▸ TASK REQUIREMENTS
Below are entries; copy exactly the lines from the one with "With DFT-r2SCAN, we" through the one with "4.537 GPa |", both included, and leave out the rest.

▸ Stored items
▼
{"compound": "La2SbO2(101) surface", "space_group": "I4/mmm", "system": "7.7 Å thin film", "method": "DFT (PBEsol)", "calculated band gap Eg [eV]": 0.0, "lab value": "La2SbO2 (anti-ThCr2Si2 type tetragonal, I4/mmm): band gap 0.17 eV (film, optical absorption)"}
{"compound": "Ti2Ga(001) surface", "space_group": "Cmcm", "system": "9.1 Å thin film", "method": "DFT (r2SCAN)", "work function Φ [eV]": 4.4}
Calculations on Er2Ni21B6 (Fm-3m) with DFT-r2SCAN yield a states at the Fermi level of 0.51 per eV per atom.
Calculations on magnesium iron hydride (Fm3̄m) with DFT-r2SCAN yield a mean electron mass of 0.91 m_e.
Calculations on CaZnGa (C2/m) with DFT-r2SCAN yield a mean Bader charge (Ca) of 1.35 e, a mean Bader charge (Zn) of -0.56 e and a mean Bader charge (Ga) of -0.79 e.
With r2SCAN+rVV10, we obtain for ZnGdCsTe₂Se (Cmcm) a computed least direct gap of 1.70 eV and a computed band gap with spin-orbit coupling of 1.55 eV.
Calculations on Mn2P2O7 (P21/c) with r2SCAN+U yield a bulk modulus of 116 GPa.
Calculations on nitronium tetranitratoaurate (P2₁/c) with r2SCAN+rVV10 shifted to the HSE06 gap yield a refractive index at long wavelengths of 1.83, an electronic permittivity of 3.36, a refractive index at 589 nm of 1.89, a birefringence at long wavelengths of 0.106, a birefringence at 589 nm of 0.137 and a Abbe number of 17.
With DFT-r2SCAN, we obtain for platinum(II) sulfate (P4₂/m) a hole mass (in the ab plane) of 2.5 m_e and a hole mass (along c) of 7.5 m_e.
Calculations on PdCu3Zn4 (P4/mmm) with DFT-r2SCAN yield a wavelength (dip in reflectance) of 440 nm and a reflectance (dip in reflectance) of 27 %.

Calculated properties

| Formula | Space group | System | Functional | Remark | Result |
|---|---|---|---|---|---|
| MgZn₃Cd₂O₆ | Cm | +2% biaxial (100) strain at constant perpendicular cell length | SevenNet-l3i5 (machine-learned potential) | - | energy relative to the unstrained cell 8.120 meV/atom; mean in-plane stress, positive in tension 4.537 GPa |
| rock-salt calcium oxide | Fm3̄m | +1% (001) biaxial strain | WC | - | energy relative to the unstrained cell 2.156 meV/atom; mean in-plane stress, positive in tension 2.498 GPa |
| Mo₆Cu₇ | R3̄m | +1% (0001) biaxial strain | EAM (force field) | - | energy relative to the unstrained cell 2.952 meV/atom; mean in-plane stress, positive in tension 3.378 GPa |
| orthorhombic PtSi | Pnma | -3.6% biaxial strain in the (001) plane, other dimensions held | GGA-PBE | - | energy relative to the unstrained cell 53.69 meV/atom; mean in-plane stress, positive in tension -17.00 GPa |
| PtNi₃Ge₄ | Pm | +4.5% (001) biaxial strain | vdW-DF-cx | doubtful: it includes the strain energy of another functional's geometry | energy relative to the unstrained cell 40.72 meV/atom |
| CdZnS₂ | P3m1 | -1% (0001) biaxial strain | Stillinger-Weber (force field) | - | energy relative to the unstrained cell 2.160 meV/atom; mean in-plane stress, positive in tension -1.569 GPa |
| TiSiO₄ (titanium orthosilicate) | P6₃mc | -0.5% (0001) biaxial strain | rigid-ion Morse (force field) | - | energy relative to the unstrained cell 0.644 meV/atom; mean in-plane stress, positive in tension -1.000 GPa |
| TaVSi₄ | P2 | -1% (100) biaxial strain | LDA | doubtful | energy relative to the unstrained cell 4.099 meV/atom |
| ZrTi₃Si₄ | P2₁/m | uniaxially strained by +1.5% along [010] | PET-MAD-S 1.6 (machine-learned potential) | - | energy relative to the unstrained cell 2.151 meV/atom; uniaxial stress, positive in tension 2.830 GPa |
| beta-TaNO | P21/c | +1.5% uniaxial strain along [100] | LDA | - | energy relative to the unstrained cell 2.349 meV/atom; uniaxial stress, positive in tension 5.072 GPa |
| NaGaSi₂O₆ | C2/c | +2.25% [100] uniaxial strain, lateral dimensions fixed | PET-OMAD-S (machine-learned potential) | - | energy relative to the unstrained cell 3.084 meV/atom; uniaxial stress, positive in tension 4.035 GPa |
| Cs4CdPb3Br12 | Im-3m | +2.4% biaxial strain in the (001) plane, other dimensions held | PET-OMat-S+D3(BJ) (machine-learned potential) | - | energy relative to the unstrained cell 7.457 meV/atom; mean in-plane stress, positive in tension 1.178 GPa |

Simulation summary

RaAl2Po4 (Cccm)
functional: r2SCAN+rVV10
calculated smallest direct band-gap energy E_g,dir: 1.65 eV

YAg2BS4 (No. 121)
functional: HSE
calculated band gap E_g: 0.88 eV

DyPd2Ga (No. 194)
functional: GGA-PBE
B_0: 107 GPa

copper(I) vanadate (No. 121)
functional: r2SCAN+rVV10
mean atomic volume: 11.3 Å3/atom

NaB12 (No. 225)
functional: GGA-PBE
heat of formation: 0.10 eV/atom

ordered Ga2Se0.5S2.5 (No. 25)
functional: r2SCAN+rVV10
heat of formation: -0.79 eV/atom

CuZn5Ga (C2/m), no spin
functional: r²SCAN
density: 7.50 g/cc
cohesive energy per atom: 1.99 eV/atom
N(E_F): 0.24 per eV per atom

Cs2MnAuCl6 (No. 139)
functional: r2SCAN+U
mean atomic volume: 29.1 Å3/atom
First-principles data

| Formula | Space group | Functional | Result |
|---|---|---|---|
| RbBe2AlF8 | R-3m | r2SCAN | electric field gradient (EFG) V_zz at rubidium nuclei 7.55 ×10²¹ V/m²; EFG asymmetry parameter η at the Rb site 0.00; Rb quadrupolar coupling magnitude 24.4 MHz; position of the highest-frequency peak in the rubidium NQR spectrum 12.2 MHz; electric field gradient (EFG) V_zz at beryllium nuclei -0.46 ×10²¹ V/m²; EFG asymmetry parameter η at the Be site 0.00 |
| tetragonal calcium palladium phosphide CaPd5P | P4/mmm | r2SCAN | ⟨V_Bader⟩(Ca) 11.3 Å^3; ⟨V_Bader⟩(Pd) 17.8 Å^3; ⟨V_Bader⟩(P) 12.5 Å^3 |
▲
▸ RESULT FOR THIS EXERCISE
With DFT-r2SCAN, we obtain for platinum(II) sulfate (P4₂/m) a hole mass (in the ab plane) of 2.5 m_e and a hole mass (along c) of 7.5 m_e.
Calculations on PdCu3Zn4 (P4/mmm) with DFT-r2SCAN yield a wavelength (dip in reflectance) of 440 nm and a reflectance (dip in reflectance) of 27 %.

Calculated properties

| Formula | Space group | System | Functional | Remark | Result |
|---|---|---|---|---|---|
| MgZn₃Cd₂O₆ | Cm | +2% biaxial (100) strain at constant perpendicular cell length | SevenNet-l3i5 (machine-learned potential) | - | energy relative to the unstrained cell 8.120 meV/atom; mean in-plane stress, positive in tension 4.537 GPa |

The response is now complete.